In 2016, the U.S. Treasury Department decided to replace Andrew Jackson for Tubman to appear on the bill. The federal agency turned to the American public and asked who they would want to see honored on the currency, ABC News reported.
Former President Donald Trump disagreed with the decision and suggested the abolitionist should be honored on the less frequently used and circulated $2 bill.
Meanwhile, the new Angelou quarter was designed by Emily Damstra, an artistic designer for the U.S. Mint Infusion Program, and sculpted by Craig A Campbell, a medallic artist for the U.S. Mint. The coin depicts Angelou posing with her arms outstretched and uplifted; behind her are a bird in flight and a rising sun. The images symbolize how she lived her life and was inspired by her poetry, the Mint said.
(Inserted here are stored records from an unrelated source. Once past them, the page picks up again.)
ML-r²SCAN predicts that an amorphous SiO2–HfO2 dielectric stack incorporating a layer of Pm–Sc–O with cation fractions of 75% Pm and 25% Sc (remark: a learned potential made the glass; this method failed a lab check; the HfO2 is largely crystalline) has a Vt shift of -0.469 V.
ML-r²SCAN gives an amorphous SiO2–HfO2 dielectric stack incorporating a layer of Pb–Ag–O with cation fractions of 75% Pb and 25% Ag (remark: a learned potential made the glass; this method failed a lab check; the HfO2 is largely crystalline) a Vt shift of -0.926 V.
ML-r²SCAN predicts that amorphous SiO2/HfO2 with a dipole layer of Tb oxide (10.9×10¹⁴ cations/cm²) (remark: a learned potential made the glass; this method failed a lab check; the HfO2 is largely crystalline) has a Vt shift of -0.410 V.
ML-r²SCAN gives an amorphous SiO2–HfO2 dielectric stack incorporating a layer of Ca–Ce–O with cation fractions of 50% Ca and 50% Ce (remark: a learned potential made the glass; this method failed a lab check; the HfO2 is largely crystalline) a Vt shift of -0.632 V.
ML-r²SCAN gives amorphous SiO2/HfO2 with a mixed-oxide dipole layer (50% Nb, 50% Zr, 3.6×10¹⁴ cations/cm²) (remark: a learned potential made the glass; this method failed a lab check; the HfO2 is largely crystalline) a Vt shift of -0.114 V.
ML-r²SCAN predicts that an amorphous SiO2–HfO2 dielectric stack incorporating a layer of Sm–Sr–O with cation fractions of 75% Sm and 25% Sr (remark: a learned potential made the glass; this method failed a lab check; the HfO2 is largely crystalline) has a Vt shift of -0.714 V.
ML-r²SCAN gives an amorphous SiO2–HfO2 dielectric stack incorporating a layer of Th–C–O with cation fractions of 75% Th and 25% C (remark: a learned potential made the glass; this method failed a lab check; the HfO2 is largely crystalline) a Vt shift of -0.451 V.
ML-r²SCAN predicts that an amorphous SiO2–HfO2 dielectric stack incorporating a layer of Ta–Y–O with cation fractions of 50% Ta and 50% Y (remark: a learned potential made the glass; this method failed a lab check; the HfO2 is largely crystalline) has a Vt shift of -0.194 V.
Output of a DFT surrogate (not first-principles results).

Calculations on Fm-3m Li2Se(110) grown on F-43m AlSb(111)B, fit 2 with ML-r2SCAN+rVV10 (remark: this method failed a lab check) yield an interface separation energy of 0.77 J/m^2.
Calculations on Fm-3m PbSe(100) on Cmcm NiB(110), fit 4 with ML-r2SCAN+rVV10 (remark: this method failed a lab check) yield an interface separation energy of 1.45 J/m^2.
With ML-r2SCAN+rVV10, we obtain for Im-3m Fe(100) grown on C2/m Ga2O3(100) (remark: this method failed a lab check) an interface separation energy of 1.79 J/m^2.
Calculations on P4_12_12 Ti5Si4(101) grown on Pnma Cr3C2(001) with ML-r2SCAN+rVV10 (remark: this method failed a lab check) yield an interface separation energy of 4.42 J/m^2.
Calculations on Fm-3m Al(110) grown on Cmce Bi2TeO6(110), fit 2 with ML-r2SCAN+rVV10 (remark: this method failed a lab check) yield an interface separation energy of 3.58 J/m^2.
With ML-r2SCAN+rVV10, we obtain for F-43m SiC(110) grown on I222 Ag2BaSnSe4(001) (remark: this method failed a lab check) an interface separation energy of 1.24 J/m^2.
Calculations on P-62m Pd2Si(11-21) grown on I4_1md NbAs(001) with ML-r2SCAN+rVV10 (remark: this method failed a lab check) yield an interface separation energy of 3.92 J/m^2.
With ML-r2SCAN+rVV10, we obtain for Pm-3m HoTl(100) on Fm-3m Au(111) (remark: this method failed a lab check) an interface separation energy of 3.70 J/m^2.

“It is my honor to present our Nation’s first circulating coins dedicated to celebrating American women and their contributions to American history,” said Mint Deputy Director Ventris C. Gibson in a statement. “Each 2022 quarter is designed to reflect the breadth and depth of accomplishments being celebrated throughout this historic coin program. Maya Angelou, featured on the reverse of this first coin in the series, used words to inspire and uplift.”
The Mint plans to pay homage to other pioneering American women, including the first American woman to go to space, Sally Ride, Native American activist Wilma Mankiller, New Mexico voting rights leader Nina Otero-Warren and Chinese American film legend Anna May Wong.
“Maya Angelou’s writing and activism inspired countless Americans and her legacy helped fuel greater fairness and understanding across our nation,” said Senator Catherine Cortez Masto (D-NV), Senate sponsor of the redesigned bill.
“She is exactly the type of leader I had in mind when Senator (Deb) Fischer (R-NE), Representative (Barbara) Lee (D-Calif), and I wrote our bipartisan legislation to create a series of quarters honoring the contributions of American women. This coin will ensure generations of Americans learn about Maya Angelou’s books and poetry that spoke to the lived experience of Black women.”
Angelou died in her North Carolina home in 2014 at the age of 86.